-- Page extract --
How to remove all the duplicated words on every line using Notepad++?
I'm working on a file containing lines with keywords and some lines contain duplicated keywords.
For example:
dangerous,dangerous,hazardous,perilous
I want to tell Notepad++ that I want to remove every duplicated word per line. For this example dangerous,
would be removed:
dangerous,hazardous,perilous
I have a bunch of lines like that and that's why I'm looking for an automated way of doing this.
You can use a regular expression to remove consecutive duplicated words in a line, however I don't think it's possible to remove duplicated words which are not consecutive (e.g dangerous, hazardous, dangerous
).
Use this regex in the replace window in Notepad++, and don't forget to select "Regular expression" as the Search Mode option below:
This regex will remove all consecutive duplicated words - whether it's 2 duplicated words or 10 duplicated words consecutively: \b(\w+)(?:,\s+\1\b)+
.

-- Activities --
**A)** Do these statements agree with the forum thread on removing duplicated words in Notepad++? For each, answer yes or no and quote the deciding words exactly: (i) Every line of the file contains duplicated keywords. (ii) "Regular expression" has to be selected as the Search Mode option. (iii) The regex handles only words that occur twice in a row.
**B)** According to the forum thread on removing duplicated words in Notepad++, in which window of the program should the regex be used?

-- Dataset section --
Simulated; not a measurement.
{"formula": "SmIr2Ge2", "space_group": "P4/nmm", "property": "pair of antisites", "of": {"defect": "Ge and Ir on each other's sites", "charge": 0}, "method": {"name": "r²SCAN supercell, relaxed in a fixed cell", "program": "our DFT code", "known_error": "It wasn't checked against measurement; in our tests larger cells changed it by up to 0.52 eV, and may change it by more where the two atoms aren't neighbours or leave their sites."}, "notes": ["Two nearby atoms of unlike elements, from among Ge, Ir and Sm, were exchanged in a supercell of 50 atoms that repeats every 9.5 Å, and all atoms were relaxed in the fixed cell.", "An element's sites are numbered in the order in which the structure lists them.", "The values leave out spin–orbit coupling.", "The remaining notes are on the crystal's structure and ground state.", "Sm is calculated as trivalent, with its 4f electrons held in the core, so their moment and levels are left out. Its PAW file is pslibrary's, regenerated with an added f projector that was set by agreement with VASP.", "The ground state's values with spin–orbit coupling are our DFT code's without it, plus the changes that VASP finds in r²SCAN, since our DFT code can't add it with our PAW files that hold 4f electrons in the core."], "values": {"energy_to_exchange_two_nearby_atoms_eV": 1.77}, "structure": {"origin_choice": 2, "cell": {"a": 4.233, "c": 10.055}, "sites": [["Sm", "2c", 0.25, 0.25, 0.2545], ["Ir", "2a", 0.75, 0.25, 0], ["Ir", "2c", 0.25, 0.25, 0.6277], ["Ge", "2b", 0.75, 0.25, 0.5], ["Ge", "2c", 0.25, 0.25, 0.8686]], "relaxed_in": "r²SCAN", "starting_structure": "a calculated one from the Materials Project"}, "ground_state": {"method": "r²SCAN", "program": "our DFT code", "energy_above_hull_meV_per_atom": 0, "magnetic_order_without_4f_moments": "none"}, "notes_on_the_results": {"notes": ["The cheapest pair that stays exchanged is Ge1–Ir2 (2.48 Å), whose exchange takes 1.77 eV.", "The mean distance to the atoms that were nearest to each site goes from 2.48 to 2.58 Å with Ir on Ge1's site (1 Ge and 3 Ir, which end at 2.40 to 2.66 Å) and from 2.46 to 2.53 Å with Ge on Ir2's site (1 Ir and 4 Ge, which end at 2.40 to 2.63 Å).", "A learned potential (PET-OMat) gave DFT its first guesses, and found no other low minimum by pushing the atoms around this pair, leaving aside any in which it goes back. Also relaxed: Ge2–Ir2 (2.42 Å), 0.79 eV higher; Ge1–Ir1 (5.03 Å), 1.39 eV higher; Ir1–Sm (5.38 Å), 3.83 eV higher; Ir2–Sm (3.75 Å), 5.84 eV higher. Part of that comparison is only on the relaxation's coarser k-points. Ir2–Sm (3.22 Å) and Ir1–Sm (3.32 Å) don't count, since on relaxing one of the two atoms goes back to its own site. Further pairs were relaxed only with that potential, which puts Ge2–Ir1 (2.50 Å), Ge1–Sm (3.25 Å) and Ge2–Sm (3.24 Å) higher, though it can misrank them."]}, "run_times": {"this_property": ["The learned potential PET-OMat, relaxations of a supercell with an antisite pair, 2 runs (50 atoms): 40 s (8 defect positions) and 55 s (2 defect positions) on 16 vCPUs (AMD EPYC).", "Our DFT code, r²SCAN relaxation in a fixed cell, 10 runs (50 atoms, 18 k-points): from 57 s (5 steps) to 4.1 min (24 steps) on 16 vCPUs (AMD EPYC), summing to 17 min.", "Our DFT code, r²SCAN single point, 18 runs (50 atoms): from 47 s (18 k-points, spin-polarised) to 5.6 min (180 k-points) on 16 vCPUs (AMD EPYC), summing to 30 min.", "Our DFT code, r²SCAN single point, 2 runs (10 atoms): 14 s (90 k-points) and 1.7 min (900 k-points) on 4 vCPUs (AMD EPYC).", "Together these used 13 vCPU-hours.", "Its runs, timed or not, include those on the perfect crystal."]}}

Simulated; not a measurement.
{"formula": "Rb2ZnCoF6", "space_group": "Fm-3m", "property": "electric field gradients and quadrupole couplings", "method": {"name": "r²SCAN+U (U = 2.3 eV on Co)", "program": "dft", "known_error": "In our tests on 74 crystals, none a known magnet or with a U, 83 quadrupole couplings lay typically 10% from the measured ones, but small ones can be far off, and in four salts with nearly degenerate d orbitals Fe's Mössbauer splittings were mostly 1.6 to 3 times too large."}, "notes": ["The gradients are for atoms at rest. Vzz is the tensor's principal value of largest size. A coupling is the size of eQVzz/h, for the isotope's tabulated quadrupole moment Q (Stone, IAEA, INDC(NDS)-0833, 2021).", "The gradients are those of the magnetic state, whose order, uneven filling of the orbitals or slight distortion can give a site a gradient or an asymmetry that the structure's symmetry forbids. Where it makes a site's atoms differ, the largest is given. An NQR line leaves out the hyperfine field of that order, which would split it.", "The remaining notes are on the crystal's structure and ground state.", "In our tests on five chlorides and bromides, the gap in r²SCAN with a U was up to 1.5 eV too narrow. We have tested no fluoride, whose gap may be several eV too narrow.", "r²SCAN+U can choose the wrong magnetic order, or give one to a crystal that really has none.", "With a U, an order of the d orbitals can distort a crystal far more than it really does."], "caution": "The crystal's structure or ground state is in some doubt; see the notes after the results.", "structure": {"cell": {"a": 8.232}, "sites": [["Rb", "8c", 0.25, 0.25, 0.25], ["Zn", "4a", 0, 0, 0], ["Co", "4b", 0.5, 0.5, 0.5], ["F", "24e", 0.2491, 0, 0]], "relaxed_in": "r²SCAN+U (U = 2.3 eV on Co)", "starting_structure": "a calculated one from the Alexandria database"}, "values": {"sites": {"Rb": {"Vzz_1e21_V_per_m2": 0.106, "asymmetry": 0.02, "isotope": "87Rb", "quadrupole_coupling_size_MHz": 0.341, "highest_NQR_line_MHz": 0.171}, "Zn": {"Vzz_1e21_V_per_m2": -0.067, "asymmetry": 0.05, "isotope": "67Zn", "quadrupole_coupling_size_MHz": 0.198, "highest_NQR_line_MHz": 0.059}, "Co": {"Vzz_1e21_V_per_m2": 9.04, "asymmetry": 0.0, "isotope": "59Co", "quadrupole_coupling_size_MHz": 91.9, "highest_NQR_line_MHz": 19.7}, "F": {"Vzz_1e21_V_per_m2": 9.81, "asymmetry": 0.07, "Vzz_axis": "along ⟨100⟩ (along its bonds to Co and Zn)"}}}, "ground_state": {"method": "r²SCAN+U", "program": "dft", "energy_above_hull_meV_per_atom": 2, "magnetic_order": "antiferromagnetic"}, "notes_on_the_results": {"notes": ["Among the atoms of F, Vzz lies along 3 different directions.", "By Löwdin's projections, F's p orbital along the axis of Vzz holds 1.86 electrons, and the two across it 1.97 each on average. These counts move charge from anions to cations, so they compare only between sites with like neighbours, and to about 0.03 electron. In our tests an imbalance of under 0.2 electron followed the gradient poorly.", "The remaining notes are on the crystal's structure and ground state.", "The crystal's relaxation began in space group I4/mmm with 10 atoms in the primitive cell, and ended within 0.03 Å of the higher symmetry of space group Fm-3m.", "The electrons with a U may settle in several states, and this is the lowest that a search found in this cell."]}, "run_times": {"this_property": ["r²SCAN+U single point with electric field gradients (20 atoms, 150 k-points, spin-polarised): 64 s on 16 vCPUs (Intel Xeon).", "r²SCAN+U single point (20 atoms, 150 k-points, spin-polarised): 71 s on 16 vCPUs (Intel Xeon).", "Together these used 36 vCPU-minutes."]}}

-- Answers for this exercise --
**A)**
(i) No: "some lines contain duplicated keywords"
(ii) Yes: "don't forget to select "Regular expression" as the Search Mode option"
(iii) No: "whether it's 2 duplicated words or 10 duplicated words consecutively"

**B)** The replace window.